The lowly beaver has strong roots to Canadian history, and over time, the world’s second-largest rodent has established itself firmly as the national animal, and one fo the most prominent symbols for Canada. How fitting that Jason Alleman of JK Brickworks and ParLUGment decided to pay tribute to Canada by building a mechanized version of the beaver, complete with chomping teeth and smacking tail.

The beaver, being widely-spread across Canada, has historically been tied to many Native American cultures and traditions.  To the Blackfoot people, the Beaver is a symbol of wisdo;, the cree people have legends about the beaver creating a dam so large that it flooded the world; and the Ojibwe tell tales about how the beaver got his tail from flattening it underneath a tree. Often the beaver has represented industriousness and efficiency, but sometimes also selfishness, building dams with little consideration for his surrounding environment.

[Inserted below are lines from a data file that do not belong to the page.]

A slab (C12Cl5H44MoO78Si4Zr36, net moment 1 μB), relaxed in r2SCAN+rVV10 with the first 45 atoms held:
180
Lattice="11.9703 0 0 -4.9808 11.1149 0 0 0 30" pbc="T T F"
H 0.136 2.003 6.001
H 6.455 5.707 6.001
H 0.808 9.414 6
H 7.439 2.711 6.131
H 1.79 6.416 6.131
H -3.862 10.115 6.135
O -0.314 2.757 6.399
O 6.005 6.461 6.4
O 0.357 10.167 6.4
O 7.946 3.331 6.665
O 2.297 7.037 6.664
O -3.355 10.739 6.665
O 10.665 0.424 7.316
O 5.014 4.129 7.315
O -0.636 7.834 7.316
O 4.149 0.677 7.63
O 8.146 0.699 7.563
Zr 9.684 2.355 7.648
O -1.501 4.382 7.631
O 2.496 4.404 7.561
Zr 4.033 6.059 7.648
O -3.155 8.109 7.562
O 4.819 8.087 7.63
Zr -1.617 9.764 7.648
Zr 3.741 2.632 8.046
Zr -1.91 6.337 8.046
Zr 4.411 10.042 8.046
Zr 6.226 0.108 8.101
Zr 0.575 3.813 8.1
Zr 6.894 7.518 8.101
O 1.751 2.014 8.175
O 8.07 5.719 8.178
O 2.42 9.424 8.178
Zr 0.501 0.4 8.405
Zr 6.821 4.106 8.405
Zr 1.17 7.811 8.405
O 5.89 2.14 8.743
O 0.24 5.845 8.743
O 6.559 9.55 8.743
O -0.659 2.231 9.026
O 5.661 5.936 9.027
O 0.01 9.641 9.027
O 8.57 3.07 9.241
O 2.919 6.775 9.241
O -2.731 10.48 9.241
O 3.797 2.996 9.986
O -1.861 6.713 9.993
O 4.456 10.413 9.992
O 6.672 0.165 10.324
O 1.019 3.892 10.295
O 7.352 7.596 10.315
O 0.245 0.304 10.537
O 6.568 4.019 10.537
O 0.916 7.734 10.543
Zr 5.565 2.033 10.867
Zr -0.109 5.742 10.874
Zr 6.207 9.442 10.852
O 4.266 0.462 11.114
Zr -0.264 2.325 11.116
O -1.411 4.18 11.082
Zr 6.067 6.025 11.123
O 4.92 7.872 11.073
Zr 0.401 9.736 11.185
Zr 8.609 3.524 11.286
Zr 2.963 7.227 11.26
Zr -2.675 10.961 11.252
O 9.742 1.728 11.395
O 4.104 5.436 11.387
O -1.564 9.159 11.402
Zr 8.426 0.175 11.608
Zr 2.778 3.877 11.562
Zr -2.854 7.558 11.597
O 1.805 1.868 11.849
O 8.127 5.551 11.903
O 2.478 9.254 11.902
O 7.295 1.975 12.073
O 1.644 5.687 12.065
O -3.991 9.398 12.103
O 4.564 2.975 12.449
O 5.223 10.36 12.439
O -1.076 6.731 12.464
O -0.223 2.758 13.107
O 6.129 6.472 13.138
O 0.474 10.085 13.272
O 8.89 3.608 13.502
O 3.249 7.279 13.452
O -2.352 11.083 13.457
O 2.455 3.758 13.648
O 8.1 0.023 13.729
O -3.215 7.426 13.705
Zr 1.505 1.787 14.002
Zr 2.236 9.083 14.004
Zr 7.842 5.446 14.066
O 0.269 0.17 14.313
Zr -3.623 9.455 14.267
Zr 4.547 3.313 14.413
O 6.559 3.871 14.421
O 0 5.175 14.381
Zr 2.004 5.669 14.429
Zr 5.211 10.702 14.409
Zr 7.695 2.026 14.524
Zr -1.117 7.012 14.477
O 5.69 1.459 14.565
Zr -1.257 3.562 14.635
Zr 5.074 7.252 14.621
O 0.956 7.554 14.556
O 6.426 8.877 14.558
Zr -0.675 11.047 14.718
O 9.817 1.604 14.834
O -1.62 9.064 14.808
O 4.112 5.349 14.911
O 3.267 1.785 15.118
O 4.013 9.063 15.076
O -2.361 5.419 15.159
O 0.447 2.698 15.609
O 6.706 6.387 15.721
H 0.983 3.452 16.023
H 11.219 0.514 16.254
O 1.749 4.79 16.31
Cl 1.554 10.23 16.315
O 7.768 2.2 16.521
H 5.637 9.92 16.647
O -3.609 9.564 16.673
O -1.114 10.705 16.842
H 6.275 3.563 16.917
H 3.606 6.714 16.936
H -2.704 9.268 16.865
H 4.8 4.58 16.982
H 2.015 7.514 16.978
C 6.026 10.875 17.011
H 2.004 1.442 17.231
H 10.88 2.297 17.224
H 10.07 3.879 17.213
Si 6.677 5.992 17.348
Cl -0.725 7.769 17.26
C 5.774 4.378 17.436
H 9.15 5.521 17.579
C 2.726 6.918 17.556
H 10.277 0.178 17.686
H 8.696 7.202 17.736
C 10.178 2.929 17.757
Si 1.942 5.258 17.885
H 5.325 8.102 17.913
Si -4.347 10.56 17.867
Si 8.476 2.191 18.015
C 8.402 6.184 17.998
C 1.547 1.032 18.13
Mo -0.265 10.01 18.208
H 3.512 10.745 18.218
H 3.497 3.309 18.28
H -0.55 5.452 18.337
C 5.695 7.194 18.392
H 3.043 7.524 18.394
H 0.811 1.762 18.485
H 5.592 4.058 18.456
H -1.331 3.206 18.707
H 4.84 6.689 18.834
C 8.515 0.513 18.851
H 2.317 0.947 18.896
C 2.984 4.056 18.881
C 0.37 5.357 18.904
Cl 5.093 1.001 19.105
H 8.443 6.123 19.087
H 6.338 7.502 19.211
H 7.75 4.264 19.316
C 7.775 3.189 19.436
Cl 1.478 9.132 19.444
H 7.642 0.462 19.501
H 9.39 0.453 19.507
H 0.295 4.475 19.542
H 3.74 4.575 19.476
C 7.216 9.813 19.531
H 2.343 3.521 19.582
H 0.425 6.232 19.558
H 6.136 9.698 19.627
H 7.683 8.857 19.746
H 6.799 2.841 19.765
Cl -1.751 9.528 19.846
H 8.478 2.973 20.251
H -4.415 10.514 20.298

A slab (C12H44O78Si4Zr36), relaxed in r2SCAN+rVV10 with the first 45 atoms held:
174
Lattice="11.9703 0 0 -4.9808 11.1149 0 0 0 27.5" pbc="T T F"
H 0.136 2.003 6.001
H 6.455 5.707 6.001
H 0.808 9.414 6
H 7.439 2.711 6.131
H 1.79 6.416 6.131
H -3.862 10.115 6.135
O -0.314 2.757 6.399
O 6.005 6.461 6.4
O 0.357 10.167 6.4
O 7.946 3.331 6.665
O 2.297 7.037 6.664
O -3.355 10.739 6.665
O 10.665 0.424 7.316
O 5.014 4.129 7.315
O -0.636 7.834 7.316
O 4.149 0.677 7.63
O 8.146 0.699 7.563
Zr 9.684 2.355 7.648
O -1.501 4.382 7.631
O 2.496 4.404 7.561
Zr 4.033 6.059 7.648
O -3.155 8.109 7.562
O 4.819 8.087 7.63
Zr -1.617 9.764 7.647
Zr 3.741 2.632 8.046
Zr -1.91 6.337 8.046
Zr 4.411 10.042 8.046
Zr 6.226 0.108 8.101
Zr 0.575 3.813 8.1
Zr 6.894 7.518 8.101
O 1.751 2.014 8.175
O 8.07 5.719 8.178
O 2.42 9.424 8.178
Zr 0.501 0.4 8.405
Zr 6.821 4.106 8.405
Zr 1.17 7.811 8.405
O 5.89 2.14 8.743
O 0.24 5.845 8.743
O 6.559 9.55 8.743
O -0.659 2.231 9.026
O 5.661 5.936 9.027
O 0.01 9.641 9.027
O 8.57 3.07 9.241
O 2.919 6.775 9.241
O -2.731 10.48 9.241
O 3.798 3.038 9.981
O -1.861 6.714 9.988
O 4.47 10.433 9.996
O 6.684 0.175 10.31
O 1.026 3.888 10.3
O 7.355 7.605 10.315
O 0.247 0.31 10.544
O 6.566 4.024 10.538
O 0.917 7.737 10.542
Zr -0.096 5.733 10.849
Zr 5.558 2.033 10.851
Zr 6.218 9.442 10.861
O 4.248 0.47 11.017
O 4.908 7.88 11.014
Zr -0.26 2.324 11.135
O -1.404 4.164 11.057
Zr 6.053 6.035 11.128
Zr 0.395 9.748 11.162
Zr 8.615 3.528 11.276
Zr 2.96 7.258 11.274
Zr -2.676 10.967 11.254
O 9.76 1.717 11.435
O -1.563 9.143 11.409
O 4.111 5.453 11.451
Zr 8.422 0.163 11.602
Zr 2.772 3.882 11.583
Zr -2.871 7.569 11.593
O 1.811 1.878 11.879
O 8.117 5.553 11.896
O 2.458 9.286 11.912
O 7.299 1.976 12.063
O 1.646 5.703 12.06
O -3.994 9.401 12.123
O 4.538 2.931 12.432
O -1.099 6.643 12.439
O 5.203 10.291 12.477
O -0.168 2.812 13.14
O 6.183 6.656 13.119
O 0.453 10.229 13.181
O -2.293 11.069 13.394
O 8.953 3.601 13.468
O 3.276 7.364 13.461
O 8.121 0.076 13.742
O 2.469 3.796 13.698
O -3.189 7.452 13.709
Zr 1.57 1.76 14.043
Zr 7.869 5.465 14.044
Zr 2.184 9.2 14.05
O 0.25 0.208 14.191
O 6.57 3.896 14.229
Zr -3.516 9.513 14.325
Zr 7.71 2.064 14.441
Zr 4.581 3.344 14.374
Zr 2.083 5.785 14.407
Zr -1.087 6.959 14.401
O 0.927 7.606 14.409
Zr 5.264 10.725 14.424
Zr -1.234 3.549 14.637
O 0.095 5.16 14.585
Zr 5.103 7.316 14.629
O 5.747 1.478 14.665
Zr -0.656 11.018 14.736
O 4.188 5.395 14.831
O -1.478 8.932 14.839
O 9.874 1.598 14.925
O 6.537 8.962 14.859
O 3.345 1.835 15.086
O -2.354 5.383 15.132
O 4.006 9.122 15.094
O 0.469 2.657 15.725
O 6.703 6.245 15.688
O 1.006 10.04 15.778
O -2.703 10.734 15.968
H 1.001 3.303 16.206
H 0.712 9.267 16.273
O 7.851 2.545 16.394
O 2.081 5.927 16.427
H 5.81 3.453 16.912
H -0.724 7.514 16.913
H 4.295 4.453 17.008
H -1.045 5.757 17.014
H 2.905 10.733 17.13
Si 6.281 5.877 17.249
H 4.178 7.257 17.247
H 4.665 10.947 17.168
H -0.2 0.701 17.317
C 5.301 4.291 17.403
H -1.154 2.675 17.504
C -0.539 6.595 17.491
H 5.592 8.264 17.628
H 6.804 10.073 17.642
Si -2.894 10.993 17.58
C 8.711 0.092 17.669
H 2.518 2.342 17.665
Si 8.441 1.939 17.798
H 8.563 5.214 17.814
Si 1.287 6.304 17.799
C 5.148 7.275 17.759
H 2.199 8.64 17.835
H 4.004 1.43 17.855
C -4.721 11.032 17.923
C 2.942 1.449 18.121
H -2.524 8.63 18.237
C 10.046 2.785 18.272
C 7.828 5.877 18.271
H 8.261 6.88 18.297
H -1.047 6.771 18.444
H -1.025 9.549 18.358
H 9.913 3.847 18.487
H 5.189 4.001 18.451
C -2.104 9.593 18.533
C 1.905 7.896 18.58
H 0.917 4.002 18.669
H 3.784 10.747 18.661
H 4.902 7.167 18.819
H 0.012 0.105 18.97
H 6.265 1.728 18.993
C 1.445 4.895 19.014
H 2.879 1.557 19.208
C 7.235 2.182 19.209
H 10.454 2.324 19.178
H 2.493 4.624 19.167
H 2.762 7.754 19.238
H 1.102 8.336 19.18
H 7.66 5.554 19.301
H 7.07 3.233 19.447
H -2.258 9.71 19.61
H 1.022 5.164 19.986
H 7.634 1.698 20.105

A slab (C12H44O78Si4Zr36), relaxed in r2SCAN+rVV10 with the first 45 atoms held:
174
Lattice="11.9703 0 0 -4.9808 11.1149 0 0 0 27.5" pbc="T T F"
H 0.136 2.003 6.001
H 6.455 5.707 6.001
H 0.808 9.414 6
H 7.439 2.711 6.131
H 1.79 6.416 6.131
H -3.862 10.115 6.135
O -0.314 2.757 6.399
O 6.005 6.461 6.4
O 0.357 10.167 6.4
O 7.946 3.331 6.665
O 2.297 7.037 6.664
O -3.355 10.739 6.665
O 10.665 0.424 7.316
O 5.014 4.129 7.315
O -0.636 7.834 7.316
O 4.149 0.677 7.63
O 8.146 0.699 7.563
Zr 9.684 2.355 7.648
O -1.501 4.382 7.631
O 2.496 4.404 7.561
Zr 4.033 6.059 7.648
O -3.155 8.109 7.562
O 4.819 8.087 7.63
Zr -1.617 9.764 7.647
Zr 3.741 2.632 8.046
Zr -1.91 6.337 8.046
Zr 4.411 10.042 8.046
Zr 6.226 0.108 8.101
Zr 0.575 3.813 8.1
Zr 6.894 7.518 8.101
O 1.751 2.014 8.175
O 8.07 5.719 8.178
O 2.42 9.424 8.178
Zr 0.501 0.4 8.405
Zr 6.821 4.106 8.405
Zr 1.17 7.811 8.405
O 5.89 2.14 8.743
O 0.24 5.845 8.743
O 6.559 9.55 8.743
O -0.659 2.231 9.026
O 5.661 5.936 9.027
O 0.01 9.641 9.027
O 8.57 3.07 9.241
O 2.919 6.775 9.241
O -2.731 10.48 9.241
O 3.792 3.016 9.988
O -1.862 6.726 9.994
O 4.47 10.429 9.988
O 6.678 0.178 10.304
O 1.027 3.884 10.303
O 7.351 7.589 10.311
O 0.252 0.315 10.541
O 6.57 4.024 10.538
O 0.915 7.728 10.54
Zr 5.551 2.029 10.855
Zr -0.108 5.74 10.861
Zr 6.23 9.438 10.863
O 4.248 0.468 11.072
Zr -0.255 2.321 11.121
O -1.405 4.17 11.053
Zr 6.059 6.033 11.127
O 4.918 7.879 11.055
Zr 0.408 9.736 11.138
Zr 8.616 3.537 11.27
Zr 2.963 7.244 11.266
Zr -2.685 10.936 11.279
O 9.757 1.733 11.421
O 4.099 5.446 11.408
O -1.551 9.14 11.419
Zr 8.434 0.165 11.583
Zr 2.775 3.882 11.589
Zr -2.875 7.578 11.618
O 1.823 1.854 11.896
O 8.123 5.565 11.904
O 2.478 9.273 11.89
O 7.299 1.978 12.065
O 1.643 5.692 12.066
O -4.001 9.391 12.083
O 4.569 2.994 12.439
O -1.111 6.642 12.469
O 5.226 10.349 12.459
O -0.16 2.828 13.116
O 6.146 6.521 13.14
O 0.465 10.191 13.148
O 8.917 3.616 13.457
O 3.292 7.315 13.46
O -2.363 11.031 13.502
O 8.136 0.055 13.703
O 2.47 3.772 13.714
O -3.178 7.475 13.757
Zr 1.55 1.765 14.037
Zr 2.203 9.167 14.033
Zr 7.859 5.454 14.054
O 0.234 0.224 14.325
O 0.911 7.621 14.326
Zr 7.715 2.015 14.408
Zr 4.572 3.3 14.398
Zr 2.082 5.78 14.412
Zr -1.089 7.012 14.439
Zr 5.24 10.715 14.42
O 5.702 1.47 14.481
O 6.609 3.854 14.484
Zr -3.579 9.492 14.493
Zr -1.235 3.581 14.6
O 0.094 5.201 14.616
Zr 5.082 7.278 14.638
O 6.415 8.91 14.64
Zr -0.565 10.982 14.672
O 9.839 1.67 14.896
O 4.188 5.326 14.889
O -1.463 9.033 14.931
O -2.354 5.382 15.141
O 3.976 9.106 15.101
O 3.304 1.755 15.15
O 0.434 2.704 15.702
O 6.737 6.31 15.683
O 1.177 10.132 15.699
H 1.675 10.864 16.107
H 0.965 3.332 16.205
O 7.609 1.576 16.396
O 2.134 6.092 16.4
O -3.531 9.933 16.456
H -0.422 7.916 16.755
H -1.003 6.198 16.88
H 10.632 0.264 16.998
H 4.306 10.176 17.028
H 3.988 0.722 17.172
H 6.307 3.561 17.225
H 4.731 4.4 17.314
Si 6.557 6.048 17.309
C -0.429 6.998 17.359
H 4.425 7.366 17.379
H -0.578 10.103 17.426
H 0.693 1.538 17.536
H 10.014 3.289 17.485
C 4.751 11.041 17.528
H 5.86 8.399 17.582
C 5.765 4.397 17.677
H 8.913 5.477 17.698
Si 8.491 1.316 17.751
Si 1.324 6.483 17.76
H 8.625 7.207 17.773
C 5.422 7.43 17.836
C -1.18 10.942 17.782
H 2.33 8.733 17.916
Si -3.011 10.533 17.886
C 8.229 6.236 18.073
C 9.432 2.837 18.297
H -0.982 7.248 18.266
C 1.053 0.968 18.392
H 0.716 4.162 18.45
H 5.097 10.683 18.502
C 2.071 7.954 18.639
H 8.767 3.603 18.698
H 4.184 0.08 18.775
H 5.732 4.221 18.757
C 1.282 4.991 18.887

In Canada, the early French settlers and explorers, the courier-de-bois, hunted the beaver and the beaver was one of the prime economic motivators for the development of Canada. The Hudson’s Bay Company did the same,  establishing outposts across the country seeking to harvest the many natural bounties across Canada, with the beaver taking a prominent spot. The beaver’s slick fur was prized for hats and other garments, while its meat was often cooked and eaten (not to be confused with the modern confection of the BeaverTail, a large deep-fried piece of dough smothered in chocolate or other treats). Even its rectal sacs were coveted for castoreum, an important ingredient in the early days of making perfume.

With Canada turning 150, the beaver serves to remind Canadians of our history and attachment to and history with our land. Some aboriginal groups even now see the beaver as a symbol of what their people have lost. Canada’s colonial history is largely written in deals that were made with the First Nations people of Canada in search of beaver pelts, with deals that heavily favoured European colonialist motivations.

The debate continues to this day about the controversy of Canada turning 150, with many groups of people, including at official celebrations on Canada Day in our nation’s capital. There are many complex issues to be resolved, as Canada has had its fair share of dark chapters in history. Perhaps the beaver is continuing to do it’s lowly work in a new way, then, as it stirs debate and hopefully one day, reconciliation among Canadians. Perhaps one day all Canadians may celebrate the many histories that make Canada so great, and drive us to heal wounds – those of the past 150 years of nationhood, beforehand, as well as those beyond today.